Copy exactly the lines of the data below that run from the line holding "[HISS] CuHfTi [P4/nmm], (110)" through the line holding "Answer: formation energy from the elements -1.47", both ends included.

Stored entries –

□ □ □

[r2SCAN+rVV10] Mg3Ir2Ag [P4/mmm], (110) surface, 6.7 Å film: E_vac − E_F = 4.4 eV
[PBEsol] AlCoTiV [F4̄3m], (110) slab, thickness t = 6.3 Å: E_vac − E_F = 4.5 eV
[r2SCAN+D3(BJ)] In₂Pd [I4/mcm], (100) slab, thickness t = 6.5 Å: E_vac − E_F = 4.1 eV
[r2SCAN] SrPtAuSn2 [P4/nmm], (100) surface, 4.7 Å film: E_vac − E_F = 3.6 eV
[r2SCAN+D3(BJ)] Pd₃Sc₂Y [P4/mmm], (110) slab, thickness t = 7.1 Å: E_vac − E_F = 3.5 eV
[PBEsol] Nb3Br8, sheet: E_vac − E_F = 4.4 eV
[optPBE-vdW] CaTaIr [P4/nmm], (101) surface, 11.2 Å film: E_vac − E_F = 4.0 eV
[HISS] Fe₄Ni₅ [I4/mmm], (100) slab, thickness t = 11.3 Å (remark: doubtful): E_vac − E_F = 3.7 eV
[HISS] CuHfTi [P4/nmm], (110) slab, thickness t = 10.8 Å: E_vac − E_F = 4.0 eV
[r2SCAN] Ca₅Mg₄Y [P4/mmm], (101) slab, thickness t = 3.8 Å: E_vac − E_F = 3.1 eV
[r2SCAN] IrNiSrZn, (112̄0)-oriented film, ~8 Å thick, outermost Ir replaced by Co (remark: doubtful): E_vac − E_F = 3.5 eV
[PBEsol] monoclinic Pt₃Si, (010) slab, thickness t = 11.7 Å: E_vac − E_F = 5.3 eV
[LDA] Bi₂F₁₂Zn, neutral vacant F site (site 1 of 6) in a sheet, 30 atoms per supercell (remark: doubtful): E_vac − E_F = 8.9 eV
[r2SCAN] W4Ni9 [R-3m], (10-11) surface, 11.8 Å film: E_vac − E_F = 4.7 eV
[HSE06] IrNiTaZn [I4̄m2], (100) slab, thickness t = 3.9 Å (remark: doubtful): E_vac − E_F = 4.2 eV
[HSE12s+SOC] HfNW [P3m1], (112̄0) slab, thickness t = 4.7 Å: E_vac − E_F = 3.1 eV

Calculated properties

Q: What does HSE06 give for SiAl2C (R-3m, No. 166) (remark: doubtful: it includes the strain energy of another functional's geometry)?
A: The formation energy from the elements is 0.11 eV atom⁻¹.

Q: What does vdW-DF3-opt2 give for AlHg2Cu5 (I4/mmm, No. 139)?
A: The formation energy from the elements is 0.02 eV atom⁻¹.

Task: estimate the r2SCAN result for Zn5Cd3S6Se2 (P3m1, No. 156).
Answer: formation energy from the elements -0.85 eV atom⁻¹

Task: estimate the LDA result for Zn4Sn4Te3Se5 (Cmm2, No. 35) (remark: doubtful: it includes the strain energy of another functional's geometry).
Answer: formation energy from the elements -0.29 eV atom⁻¹

In experiments on PdTe (kotulskite, P63/mmc), the formation enthalpy is -37.7 kJ/mol (298.15 K).
Task: estimate the MS2 result for PdTe (palladium monotelluride) (P63mc, No. 186) (remark: doubtful: it relaxed to a cell whose proportions differ from the given one's by over 8%).
Answer: formation energy from the elements -0.13 eV atom⁻¹

Q: What does PBEsol give for BiIn2Au (R3m, No. 160)?
A: The formation energy from the elements is -0.06 eV atom⁻¹.

Task: estimate the SevenNet-l3i5 (machine-learned potential) result for TiZrS2 (Pmma, No. 51).
Answer: formation energy from the elements -1.47 eV atom⁻¹

Experimentally, SnAg3 (Pmmn) has a formation enthalpy of -16.7 kJ/mol, or -0.0433 eV/atom (ε, 298 K, nominal composition Ag0.744Sn0.256, tin solution calorimetry).
Task: estimate the RPA@r2SCAN result for orthorhombic SnAg3.
Answer: formation energy from the elements -0.01 eV atom⁻¹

Calculated properties

| Compound | Symmetry | System | Functional | Remark | Volume [Å³/atom] | measured |
|---|---|---|---|---|---|---|
| wurtzite boron nitride | - | - | DFT (LDA) | - | 5.8 | BN (F-43m): volume = 5.91 Å³/atom (diffraction) |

□ □ □

The completed task –
[HISS] CuHfTi [P4/nmm], (110) slab, thickness t = 10.8 Å: E_vac − E_F = 4.0 eV
[r2SCAN] Ca₅Mg₄Y [P4/mmm], (101) slab, thickness t = 3.8 Å: E_vac − E_F = 3.1 eV
[r2SCAN] IrNiSrZn, (112̄0)-oriented film, ~8 Å thick, outermost Ir replaced by Co (remark: doubtful): E_vac − E_F = 3.5 eV
[PBEsol] monoclinic Pt₃Si, (010) slab, thickness t = 11.7 Å: E_vac − E_F = 5.3 eV
[LDA] Bi₂F₁₂Zn, neutral vacant F site (site 1 of 6) in a sheet, 30 atoms per supercell (remark: doubtful): E_vac − E_F = 8.9 eV
[r2SCAN] W4Ni9 [R-3m], (10-11) surface, 11.8 Å film: E_vac − E_F = 4.7 eV
[HSE06] IrNiTaZn [I4̄m2], (100) slab, thickness t = 3.9 Å (remark: doubtful): E_vac − E_F = 4.2 eV
[HSE12s+SOC] HfNW [P3m1], (112̄0) slab, thickness t = 4.7 Å: E_vac − E_F = 3.1 eV

Calculated properties

Q: What does HSE06 give for SiAl2C (R-3m, No. 166) (remark: doubtful: it includes the strain energy of another functional's geometry)?
A: The formation energy from the elements is 0.11 eV atom⁻¹.

Q: What does vdW-DF3-opt2 give for AlHg2Cu5 (I4/mmm, No. 139)?
A: The formation energy from the elements is 0.02 eV atom⁻¹.

Task: estimate the r2SCAN result for Zn5Cd3S6Se2 (P3m1, No. 156).
Answer: formation energy from the elements -0.85 eV atom⁻¹

Task: estimate the LDA result for Zn4Sn4Te3Se5 (Cmm2, No. 35) (remark: doubtful: it includes the strain energy of another functional's geometry).
Answer: formation energy from the elements -0.29 eV atom⁻¹

In experiments on PdTe (kotulskite, P63/mmc), the formation enthalpy is -37.7 kJ/mol (298.15 K).
Task: estimate the MS2 result for PdTe (palladium monotelluride) (P63mc, No. 186) (remark: doubtful: it relaxed to a cell whose proportions differ from the given one's by over 8%).
Answer: formation energy from the elements -0.13 eV atom⁻¹

Q: What does PBEsol give for BiIn2Au (R3m, No. 160)?
A: The formation energy from the elements is -0.06 eV atom⁻¹.

Task: estimate the SevenNet-l3i5 (machine-learned potential) result for TiZrS2 (Pmma, No. 51).
Answer: formation energy from the elements -1.47 eV atom⁻¹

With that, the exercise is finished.